Dir. Menno Meyjes
Aka the Hitler-as-starving-artist movie. I was afraid that Max would postulate a simplistic spurned-artist-turns-evil point of view, but it turned out to be more complex than that. Hitler (Noah Taylor) is shown as always possessing the evil ideas that he later channeled into murder - his idea of blood purity is chilling with or without the dramatic irony of knowing what happened next. This film was tied up in controversy because of the fact that it dares to show human aspects of Hitler, but I think that’s what makes Hitler’s evil even scarier.
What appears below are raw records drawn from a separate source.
Crystal	Space group	Theory	Result
tetragonal ScGa	I4_1/amd	DFT-r2SCAN	unscreened intraband plasma energy 3.03 eV; minimum principal-axis bare plasma energy ħω_p,min 2.23 eV; position of the lowest plasmon resonance 14.18 eV; plasmonic quality factor −ε_1/ε_2 at 633 nm 0.36; solar absorptance of an opaque sample 47 %; luminous transmittance of a 10 nm thick film 40 %
orthorhombic LaCu5P3	Cmcm	DFT-r2SCAN	unscreened intraband plasma energy 2.86 eV; minimum principal-axis bare plasma energy ħω_p,min 2.33 eV; position of the lowest plasmon resonance 16.13 eV; solar absorptance of an opaque sample 52 %; luminous transmittance of a 10 nm thick film 21 %; bandwidth of hyperbolic dispersion 0.00 eV
tetragonal YZnGa5	P4/mmm	DFT-r2SCAN	unscreened intraband plasma energy 6.53 eV; minimum principal-axis bare plasma energy ħω_p,min 6.28 eV; position of the lowest plasmon resonance 13.94 eV; plasmonic quality factor −ε_1/ε_2 at 633 nm 0.98; solar absorptance of an opaque sample 22 %; luminous transmittance of a 10 nm thick film 17 %
orthorhombic PdAg2Zn3	Cmmm	DFT-r2SCAN	unscreened intraband plasma energy 8.66 eV; minimum principal-axis bare plasma energy ħω_p,min 8.53 eV; plasmonic quality factor −ε_1/ε_2 at 633 nm 7.9; solar absorptance of an opaque sample 15 %; luminous transmittance of a 10 nm thick film 63 %; bandwidth of hyperbolic dispersion 0.00 eV
CaCuZn	Pnma	DFT-r2SCAN	unscreened intraband plasma energy 4.92 eV; minimum principal-axis bare plasma energy ħω_p,min 4.21 eV; position of the lowest plasmon resonance 11.57 eV; plasmonic quality factor −ε_1/ε_2 at 633 nm 0.69; solar absorptance of an opaque sample 29 %; luminous transmittance of a 10 nm thick film 29 %
monoclinic Sc6Si2BiSe3	C2/m	DFT-r2SCAN	unscreened intraband plasma energy 3.00 eV; minimum principal-axis bare plasma energy ħω_p,min 2.78 eV; position of the lowest plasmon resonance 17.01 eV; solar absorptance of an opaque sample 58 %; luminous transmittance of a 10 nm thick film 36 %; bandwidth of hyperbolic dispersion 0.00 eV
orthorhombic ScNb2C3	Pnma	DFT-r2SCAN	unscreened intraband plasma energy 4.11 eV; minimum principal-axis bare plasma energy ħω_p,min 3.54 eV; position of the lowest plasmon resonance 21.91 eV; solar absorptance of an opaque sample 50 %; luminous transmittance of a 10 nm thick film 31 %; bandwidth of hyperbolic dispersion 0.00 eV
tetragonal Y2AgIn8	P4/mmm	DFT-r2SCAN	unscreened intraband plasma energy 4.92 eV; minimum principal-axis bare plasma energy ħω_p,min 4.00 eV; position of the lowest plasmon resonance 11.83 eV; plasmonic quality factor −ε_1/ε_2 at 633 nm 0.71; solar absorptance of an opaque sample 28 %; luminous transmittance of a 10 nm thick film 18 %
hexagonal GeVS2	P6_3/mmc	DFT-r2SCAN	unscreened intraband plasma energy 3.95 eV; minimum principal-axis bare plasma energy ħω_p,min 2.10 eV; position of the lowest plasmon resonance 8.05 eV; solar absorptance of an opaque sample 47 %; luminous transmittance of a 10 nm thick film 25 %; bandwidth of hyperbolic dispersion 0.22 eV
orthorhombic Zr2TeSe2	Immm	r²SCAN+rVV10	unscreened intraband plasma energy 4.23 eV; minimum principal-axis bare plasma energy ħω_p,min 2.15 eV; position of the lowest plasmon resonance 1.61 eV; width of the transparent window on the high-energy side of the plasmon 0.00 eV; solar absorptance of an opaque sample 54 %; luminous transmittance of a 10 nm thick film 35 %
trigonal Am2O2Se	P-3m1	DFT-r2SCAN	unscreened intraband plasma energy 1.35 eV; minimum principal-axis bare plasma energy ħω_p,min 1.24 eV; position of the lowest plasmon resonance 13.85 eV; solar absorptance of an opaque sample 77 %; luminous transmittance of a 10 nm thick film 92 %; bandwidth of hyperbolic dispersion 0.00 eV
tetragonal Cu4Au3Ge	P4/mmm	DFT-r2SCAN	unscreened intraband plasma energy 7.13 eV; minimum principal-axis bare plasma energy ħω_p,min 6.93 eV; plasmonic quality factor −ε_1/ε_2 at 633 nm 1.4; solar absorptance of an opaque sample 23 %; luminous transmittance of a 10 nm thick film 34 %; bandwidth of hyperbolic dispersion 0.00 eV
LaAuSn	P63/mmc	DFT-r2SCAN	unscreened intraband plasma energy 1.64 eV; minimum principal-axis bare plasma energy ħω_p,min 0.94 eV; position of the lowest plasmon resonance 11.94 eV; solar absorptance of an opaque sample 48 %; luminous transmittance of a 10 nm thick film 31 %; bandwidth of hyperbolic dispersion 0.00 eV
monoclinic Ta2RhSi2	C2/m	DFT-r2SCAN	unscreened intraband plasma energy 2.69 eV; minimum principal-axis bare plasma energy ħω_p,min 2.52 eV; position of the lowest plasmon resonance 21.42 eV; solar absorptance of an opaque sample 45 %; luminous transmittance of a 10 nm thick film 21 %; bandwidth of hyperbolic dispersion 0.00 eV
tetragonal Ca3ZrPd4	P4/mmm	DFT-r2SCAN	unscreened intraband plasma energy 3.97 eV; minimum principal-axis bare plasma energy ħω_p,min 2.66 eV; position of the lowest plasmon resonance 10.57 eV; plasmonic quality factor −ε_1/ε_2 at 633 nm 0.92; solar absorptance of an opaque sample 35 %; luminous transmittance of a 10 nm thick film 44 %
hexagonal Y6IrSi2	P-62m	DFT-r2SCAN	unscreened intraband plasma energy 1.97 eV; minimum principal-axis bare plasma energy ħω_p,min 1.70 eV; position of the lowest plasmon resonance 13.65 eV; solar absorptance of an opaque sample 49 %; luminous transmittance of a 10 nm thick film 38 %; bandwidth of hyperbolic dispersion 0.00 eV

“Politics is the new art”, Hitler says at one point, and the question of the link between art and politics is particularly interesting here because the whole combination of Hitler and art makes me think of the aesthetic-but-evil films of Leni Riefenstahl, and indeed, of Riefenstahl’s categoric refusal to acknowledge any wrong doing. Max Rothman (John Cusack), with the artist’s eye, sees the kitsch in Hitler’s attempts at art (we are shown a terribly kitschy drawing, of a dog), and the art in his plans for Germany - the autobahns, swastika, eagle motif all are Futurism by way of retreat into Teutonic symbols. It struck me that the film suggests quite a non-Enlightenment view of the world, in suggesting that some ideas are best left unvoiced: Max (John Cusack) the aesthete asks Hitler to search for an “authentic voice”, but that search turns out to uncover - or unleash - the evil within the Austrian corporal. (This whole non-Enlightenment thing is perhaps fitting, since the Second World War probably marked the death of a belief in the inherent goodness of progress.) The chilling part about Max I feel is that it shows Hitler as being willing to turn on and off his rhetoric - that to him his speeches are purely aesthetic, words in the ether, even though, as the film shows, his incitements to hate have a very real physical result. Hannah Arendt’s quote on the “banality of evil” comes to mind here.
Random notes: John Cusack, as always, is superb. Top on my list of Hollywood actors I would most want to be. Hmm. Being John Cusack. I always thought it would be interesting if the sequel to Being John Malkovich was Being John Cusack, and then Part III would be Being Whoever-Was-the-Lead-in-Part-II. And so on and so forth.